6

I'm doing some tests about yield return perfomance, and I found that it is slower than normal return.

I tested value variables (int, double, etc.) and some references types (string, etc.)... And yield return were slower in both cases. Why use it then?

Check out my example:

public class YieldReturnTeste
{
    private static IEnumerable<string> YieldReturnTest(int limite)
    {
        for (int i = 0; i < limite; i++)
        {
            yield return i.ToString();
        }
    }

    private static IEnumerable<string> NormalReturnTest(int limite)
    {
        List<string> listaInteiros = new List<string>();

        for (int i = 0; i < limite; i++)
        {
            listaInteiros.Add(i.ToString());
        }
        return listaInteiros;
    }

    public static void executaTeste()

== EXERCISE DETAILS ==
Using the post about yield return performance, answer these questions:
(a) Which two value types does the post name as having been tested?
(b) What is the name of the public class in the code?
(c) What is the name of the list variable that NormalReturnTest returns?

== SOURCE MATERIAL ==
0.6007, 0.6195], ["Ta", 0.2152, 0.8723, 0.8353], ["O", 0.0399, 0.534, 0.4245], ["Sr", 0.1462, 0.2754, 0.6576], ["Ta", 0.7033, 0.4071, 0.8486], ["Ta", 0.9148, 0.863, 0.8223], ["Sr", 0.32, 0.4465, 0.4573], ["O", 0.7791, 0.9871, 0.9585], ["O", 0.9908, 0.2451, 0.7916], ["O", 0.5259, 0.406, 0.4264], ["O", 0.2597, 0.2983, 0.8918], ["O", 0.7804, 0.1451, 0.6988], ["Ta", 0.416, 0.9931, 0.668], ["Ta", 0.9231, 0.1497, 0.8286], ["O", 0.8799, 0.3721, 0.992], ["O", 0.4961, 0.0708, 0.4258], ["O", 0.6301, 0.0377, 0.8775], ["O", 0.3362, 0.864, 0.6424], ["O", 0.029, 0.518, 0.7382], ["Sr", 0.2776, 0.0854, 0.4573], ["O", 0.0215, 0.7876, 0.9531], ["O", 0.5797, 0.6871, 0.7731], ["O", 0.3678, 0.8923, 0.3997], ["O", 0.4829, 0.204, 0.8363], ["O", 0.3427, 0.6263, 0.4966], ["O", 0.312, 0.5521, 0.8976], ["O", 0.2804, 0.4453, 0.9696], ["O", 0.4999, 0.8523, 0.6977], ["Sr", 0.1824, 0.1062, 0.745], ["O", 0.241, 0.9505, 0.7896], ["O", 0.2534, 0.0273, 0.9559], ["O", 0.8891, 0.9307, 0.8845], ["O", 0.0368, 0.0097, 0.8294], ["O", 0.0782, 0.7191, 0.6453], ["Sr", 0.399, 0.8282, 0.7604], ["O", 0.3428, 0.7628, 0.8308], ["Ta", 0.9584, 0.8134, 0.547], ["Sr", 0.9635, 0.7352, 0.4459], ["Sr", 0.1383, 0.9371, 0.624], ["O", 0.9541, 0.0952, 0.637], ["O", 0.6223, 0.1266, 0.9879], ["Sr", 0.5406, 0.4917, 0.9332], ["O", 0.8455, 0.4847, 0.8632], ["O", 0.4145, 0.2508, 0.4786], ["O", 0.5373, 0.5096, 0.7052], ["O", 0.8306, 0.903, 0.6892], ["O", 0.2669, 0.6439, 0.7287], ["O", 0.7408, 0.4617, 0.7908], ["O", 0.073, 0.9262, 0.5602], ["Sr", 0.3715, 0.4197, 0.8354], ["Sr", 0.6601, 0.9768, 0.7315], ["O", 0.4787, 0.6916, 0.959], ["Ta", 0.7385, 0.9465, 0.9075], ["Sr", 0.6984, 0.8316, 0.635], ["O", 0.8072, 0.0097, 0.8111], ["O", 0.0745, 0.4571, 0.6268], ["O", 0.5915, 0.6377, 0.6417], ["O", 0.8741, 0.3702, 0.3977]]}, "definitions": "The barrier for holes is the channel's valence edge less the insulator's, and that for electrons is the insulator's conduction edge less the channel's. By our own rule, the glass's valence edge passes over one filled level for every 20 anions, which in oxides usually puts it 0.2 to 0.7 eV under the highest, and with nitrogen can put it further. Its conduction edge passes over up to as many empty levels that are spread over fewer than ten atoms.", "run_times": ["r²SCAN and HSE06 on the channel's crystal in our DFT code (8 atoms): 26 s on 16 vCPUs (Intel Xeon).", "melt, quench and vibrations of the glass with PET-MAD, 6 runs (104 atoms): 2,223 to 2,954 s each on 4 vCPUs (AMD EPYC).", "r²SCAN relaxation of the glass in our DFT code, 6 runs (104 atoms): 167 to 684 s each on 16 vCPUs (AMD EPYC).", "levels of the glass in our DFT code, once with HSE06 and twice with dielectric-dependent PBE0, 6 runs (104 atoms): 292 to 450 s each on 16 vCPUs (AMD EPYC).", "melt and quench of the insulator on the channel with PET-MAD, 10 runs (208 atoms): 843 to 2,215 s each on 16 vCPUs (AMD EPYC, Intel Xeon).", "r²SCAN relaxation of the stack in our DFT code, 10 runs (208 atoms): 135 to 441 s each on 16 vCPUs (AMD EPYC, Intel Xeon)."]}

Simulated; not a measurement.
{"formula": "Ce5Ir4", "space_group": "Pnma", "property": "a calculation that gave no result", "of": {"calculation": "magnetocrystalline anisotropy", "settings": {"functional": "r2SCAN", "self-consistent": false}}, "method": {"name": "magnetocrystalline anisotropy, for the crystal as relaxed in r²SCAN", "program": "dft"}, "notes": ["The remaining notes are on the crystal's structure and ground state.", "r²SCAN leaves the 4f electron of trivalent Ce at the Fermi level, which can make an insulator a metal. A partly filled 4f shell has several states in r²SCAN, and a calculation can end in one that is up to 0.1 eV per atom above the lowest.", "r²SCAN can give a metal moments that are too large, or that the real one lacks, and can choose the wrong order."], "caution": "The crystal's structure or ground state is in some doubt; see the notes after the results.", "structure": {"cell": {"a": 7.399, "b": 14.782, "c": 7.586}, "sites": [["Ce", "4c", 0.1876, 0.25, 0.0242], ["Ce", "8d", 0.0076, 0.5927, 0.6779], ["Ce", "8d", 0.1547, 0.6208, 0.1653], ["Ir", "4c", 0.0461, 0.25, 0.6297], ["Ir", "4c", 0.3084, 0.25, 0.3682], ["Ir", "8d", 0.1877, 0.0369, 0.9578]], "relaxed_in": "r²SCAN", "starting_structure": "a measured one from the Crystallography Open Database"}, "ground_state": {"method": "r²SCAN", "program": "dft", "energy_above_hull_meV_per_atom": 9, "magnetic_order": "ferromagnetic", "kind_of_order_is_decided_in_this_method": false}, "notes_on_the_results": {"notes": ["The anisotropy is not settled, since the spins' response to spin–orbit coupling could not be solved.", "The remaining notes are on the crystal's structure and ground state.", "The magnetic order is undecided, since the lowest states are too close to rank with confidence."]}, "run_times": {"this_calculation": ["r²SCAN single point with force-theorem magnetic anisotropy, with its SCF unconverged (36 atoms, 75 k-points, spin-polarised): 19 min on 16 vCPUs (Intel Xeon).", "r²SCAN single point with force-theorem magnetic anisotropy, stopped by an error (36 atoms, 75 k-points, spin-polarised): 46 min on 32 vCPUs (Intel Xeon).", "Together these used 30 vCPU-hours."]}}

{"hop": "the proton moves to another O", "saddles_on_the_way": 2, "at_the_highest": "H turns on its O", "H_moves_Å": [3.36], "film's_change": {"furthest_move": "Ga by 0.44 Å", "bonds_broken": "1 Ga–O"}, "saddle": {"its_unstable_mode_moves_most": "H", "hydrogen": [{"nearest_O_Å": 0.967, "next_O_Å": 2.0, "between_those_O_Å": 2.86, "nearest_O's_metals": "Ga at 1.94 Å (4 O), Ga at 1.95 Å (5 O)", "Bader_charge_e": 0.58}], "atoms_within_3.5_Å_of_the_moving_H_xyz": "H 0.00 0.00 0.00; O 0.61 -0.69 -0.30; O -1.22 1.50 -0.51; Ga -2.04 0.25 0.67; Ga 2.01 0.54 -0.89; O -0.82 0.54 2.05; O 1.57 1.72 0.68; Ga -0.38 -2.36 -0.41; O -1.82 -1.60 0.50; Ga 0.08 2.66 0.14; Ga 0.37 -0.72 2.74; O 1.83 -0.51 -2.65; O 2.03 -1.44 2.21; O -1.04 -0.37 -3.23; O 3.35 -0.71 -0.33", "imaginary_wavenumber_cm⁻¹": 546}, "end": {"hydrogen_is": "a hydroxyl", "hydrogen": [{"nearest_O_Å": 0.977, "next_O_Å": 1.88, "between_those_O_Å": 2.83, "nearest_O's_metals": "Ga at 1.95 Å (5 O), Ga at 1.96 Å (4 O)", "Bader_charge_e": 0.59}]}, "end_over_the_start_eV": {"r²SCAN": 0.67, "HSE06": 0.68, "DD-PBE0": 0.68, "HISS": 0.66, "HSE06, relaxed": 0.68}, "barrier_eV": {"r²SCAN": 0.87, "HSE06": 0.89, "DD-PBE0": 0.89, "HISS": 0.89, "HSE06, relaxed": 0.88}, "barrier's_range_across_methods": {"eV": 0.02, "percent_of_their_mean": 3}, "zero-point_change_eV": -0.01, "rates": {"100 °C": {"prefactor_THz": 9.3, "log10_of_the_rate_per_second": {"r²SCAN": 1.3, "HSE06": 1.0, "DD-PBE0": 1.0, "HISS": 0.9, "HSE06, relaxed": 1.1}, "range_in_decades": 0.3, "H's_rate_over_D's": 1.4}, "250 °C": {"prefactor_THz": 9.4, "log10_of_the_rate_per_second": {"r²SCAN": 4.6, "HSE06": 4.4, "DD-PBE0": 4.4, "HISS": 4.4, "HSE06, relaxed": 4.5}, "range_in_decades": 0.2, "H's_rate_over_D's": 1.4}, "400 °C": {"prefactor_THz": 9.7, "log10_of_the_rate_per_second": {"r²SCAN": 6.5, "HSE06": 6.3, "DD-PBE0": 6.3, "HISS": 6.3, "HSE06, relaxed": 6.4}, "range_in_decades": 0.2, "H's_rate_over_D's": 1.4}}}, {"hop": "the proton moves to another O", "saddles_on_the_way": 2, "H_moves_Å": [3.51], "film's_change": {"furthest_move": "O by 0.39 Å", "bonds_broken": "1 Ga–O", "bonds_made": "1 Ga–O"}, "saddle": {"its_unstable_mode_moves_most": "H", "hydrogen": [{"nearest_O_Å": 1.212, "next_O_Å": 1.31, "between_those_O_Å": 2.34, "nearest_O's_metals": "Ga at 1.91 Å (4 O), Ga at 2.01 Å (4 O), In at 2.16 Å (5 O)", "Bader_charge_e": 0.62}], "atoms_within_3.5_Å_of_the_moving_H_xyz": "H 0.00 0.00 0.00; O -1.07 0.37 -0.43; O 1.15 0.57 0.26; Ga 0.02 1.92 -0.30; O -0.35 -2.28 -0.28; In -1.66 -1.07 -1.92; Ga 2.85 -0.14 0.37; Ga -2.84 0.22 0.53; O -2.26 -0.77 1.99; O 2.40 -1.55 1.57; O 0.54 2.75 -1.82; O -0.73 3.30 0.65; In -1.71 -2.69 1.29", "imaginary_wavenumber_cm⁻¹": 1281}, "end": {"hydrogen_is": "a hydroxyl", "hydrogen": [{"nearest_O_Å": 0.988, "next_O_Å": 1.85, "between_those_O_Å": 2.61, "nearest_O's_metals": "Ga at 1.92 Å (4 O), Ga at 2.19 Å (5 O), In at 2.26 Å (5 O)", "Bader_charge_e": 0.62}]}, "end_over_the_start_eV": {"r²SCAN": 0.51, "HSE06": 0.53, "DD-PBE0": 0.53, "HISS": 0.54, "HSE06, relaxed": 0.52}, "barrier_eV": {"r²SCAN": 1.07, "HSE06": 1.13, "DD-PBE0": 1.16, "HISS": 1.28, "HSE06, relaxed": 1.13}, "barrier's_range_across_methods": {"eV": 0.21, "percent_of_their_mean": 18}, "zero-point_change_eV": -0.13, "rates": {"100 °C": {"prefactor_THz": 1600.0, "log10_of_the_rate_per_second": {"r²SCAN": 0.7, "HSE06": 0.0, "DD-PBE0": -0.5, "HISS": -2.2, "HSE06, relaxed": -0.1}, "range_in_decades": 2.9, "H's_rate_over_D's": 7.3}, "250 °C": {"prefactor_THz": 270.0, "log10_of_the_rate_per_second": {"r²SCAN": 4.1, "HSE06": 3.6, "DD-PBE0": 3.2, "HISS": 2.1, "HSE06, relaxed": 3.5}, "range_in_decades": 2.0, "H's_rate_over_D's": 3.5}, "400 °C": {"prefactor_THz": 120.0, "log10_of_the_rate_per_second": {"r²SCAN": 6.1, "HSE06": 5.7, "DD-PBE0": 5.4, "HISS": 4.5, "HSE06, relaxed": 5.6}, "range_in_decades": 1.6, "H's_rate_over_D's": 2.6}}}]}, {"charge": "−1", "start": {"hydrogen_is": "H on metal", "hydrogen": [{"nearest_O_Å": 2.631, "its_metals": "Ga at 1.55 Å (3 O)", "Bader_charge_e": -0.4}]}, "search": "22 relaxations at neighbouring places, 19 NEBs and 23 saddles", "ionising": "It can give electrons to the conduction band, as it becomes a hydroxyl. In r²SCAN the lowest such way found has its top 1.54 eV over the start. That is only an upper bound, and has no rate, since the band lies well over its true edge at this k-point.", "hops": [{"hop": "H moves among the metals", "saddles_on_the_way": 3, "H_moves_Å": [2.43], "film's_change": {"furthest_move": "O by 1.36 Å", "move_over_0.5_Å": "7 O and 1 Ga", "bonds_broken": "3 In–O and 2 Ga–O", "bonds_made": "2 In–O and 4 Ga–O"}, "saddle": {"its_unstable_mode_moves_most": "H", "hydrogen": [{"nearest_O_Å": 2.361, "its_metals": "In at 1.80 Å (5 O), Ga at 2.16 Å (4 O)", "Bader_charge_e": -0.36}], "atoms_within_3.5_Å_of_the_moving_H_xyz": "H 0.00 0.00 0.00; In -1.26 0.93 0.87; Ga -0.63 -1.28 -1.62; O -1.84 0.45 -1.41; O 1.66 -0.58 1.74; O 0.70 -2.33 -1.05; O -1.19 -0.66 2.40; O -0.09 -0.34 -3.13; Ga 0.42 -1.46 2.77; Ga -0.77 1.41 -2.83; O -0.92 3.09 0.45; O 2.26 2.20 1.35; O 2.94 0.85 -1.57", "imaginary_wavenumber_cm⁻¹": 152}, "end": {"hydrogen_is": "H on metal", "hydrogen": [{"nearest_O_Å": 2.538, "its_metals": "In at 1.74 Å (5 O)", "Bader_charge_e": -0.34}]}, "end_over_the_start_eV": {"r²SCAN": 0.27, "HSE06": 0.13, "DD-PBE0": 0.09, "HISS": 0.11, 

3.78, 8.916], [-1.168, 8.815, 8.913], [1.168, 6.296, 8.913], [-1.166, 1.264, 8.912], [-1.164, 6.297, 8.915], [1.17, 3.78, 8.914], [-0.809, 7.557, 9.724], [0.811, 7.555, 9.724], [0.813, 2.521, 9.722], [-4.226, 5.037, 9.723], [4.225, 5.04, 9.722], [-0.812, 5.039, 9.728], [-0.807, 2.521, 9.724], [0.809, 5.038, 9.723], [-1.233, 7.558, 10.732], [1.235, 7.556, 10.731], [1.239, 2.516, 10.729], [-1.242, 5.04, 10.733], [3.8, 5.039, 10.73], [-3.803, 5.039, 10.73], [-1.235, 2.521, 10.729], [1.235, 5.041, 10.73], [-1.259, 2.063, 13.747], [-3.188, 6.134, 13.751], [0.671, 8.067, 13.751], [-2.328, 4.061, 14.512], [-0.198, 0.066, 14.511], [0.719, 2.969, 14.552], [1.793, 6.187, 14.56], [-1.26, 7.097, 14.569], [2.77, 4.062, 15.33], [-0.255, 5.096, 15.323], [-1.261, 2.063, 15.456], [-3.286, 6.088, 15.46], [0.762, 8.106, 15.462], [-0.755, 3.597, 16.293], [3.27, 5.559, 16.29], [2.264, 2.583, 16.316], [0.248, 6.577, 16.31], [-3.777, 4.579, 16.322], [1.257, 4.583, 17.199], [-2.774, 2.564, 17.224], [-0.754, 8.604, 17.234], [-1.767, 5.592, 17.236], [0.244, 1.557, 17.227], [2.26, 2.569, 18.121], [3.268, 5.582, 18.112], [0.24, 6.585, 18.116], [-0.751, 3.572, 18.115], [-3.775, 4.578, 18.118], [2.769, 4.076, 19.037], [-1.265, 2.061, 19.049], [0.754, 8.104, 19.046], [-0.249, 5.075, 19.036], [-3.274, 6.09, 19.047], [1.753, 6.07, 19.927], [-2.26, 4.09, 19.953], [-0.254, 0.044, 19.94], [-1.252, 7.085, 19.937], [0.745, 3.074, 19.943], [2.766, 4.069, 20.834], [-1.262, 2.055, 20.835], [0.758, 8.098, 20.832], [-0.258, 5.084, 20.844], [-3.276, 6.083, 20.843], [3.268, 5.582, 21.762], [-0.748, 3.574, 21.764], [-3.776, 4.576, 21.768], [0.243, 6.587, 21.765], [2.267, 2.555, 21.759], [-2.769, 2.559, 22.655], [-1.765, 5.576, 22.68], [0.246, 1.555, 22.646], [-0.752, 8.602, 22.652], [1.259, 4.568, 22.644]]}}], "notes_on_the_results": {"notes": ["at hole barriers under 0.59 eV the Fermi level is inside r²SCAN's own valence band, whose holes may hold the barrier up", "the search could add or remove atoms at the chemical potentials given, as if from a reservoir, and the interface energy includes what that gained; had the two crystals been their only source, with pure elements left over, the same cells would give 2.96 J/m², or less if those elements reacted in turn"]}, "run_times": ["structure search with the learned potential PET-MAD, 2 runs (214 to 263 atoms): 1,491 to 2,065 s each on 16 vCPUs (AMD EPYC).", "r²SCAN relaxation in our DFT code (263 atoms): 420 s on 16 vCPUs (AMD EPYC).", "r²SCAN single point in our DFT code (263 atoms): 665 s on 16 vCPUs (Intel Xeon)."]}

== EXERCISE RESPONSE ==
(a) int and double
(b) YieldReturnTeste
(c) listaInteiros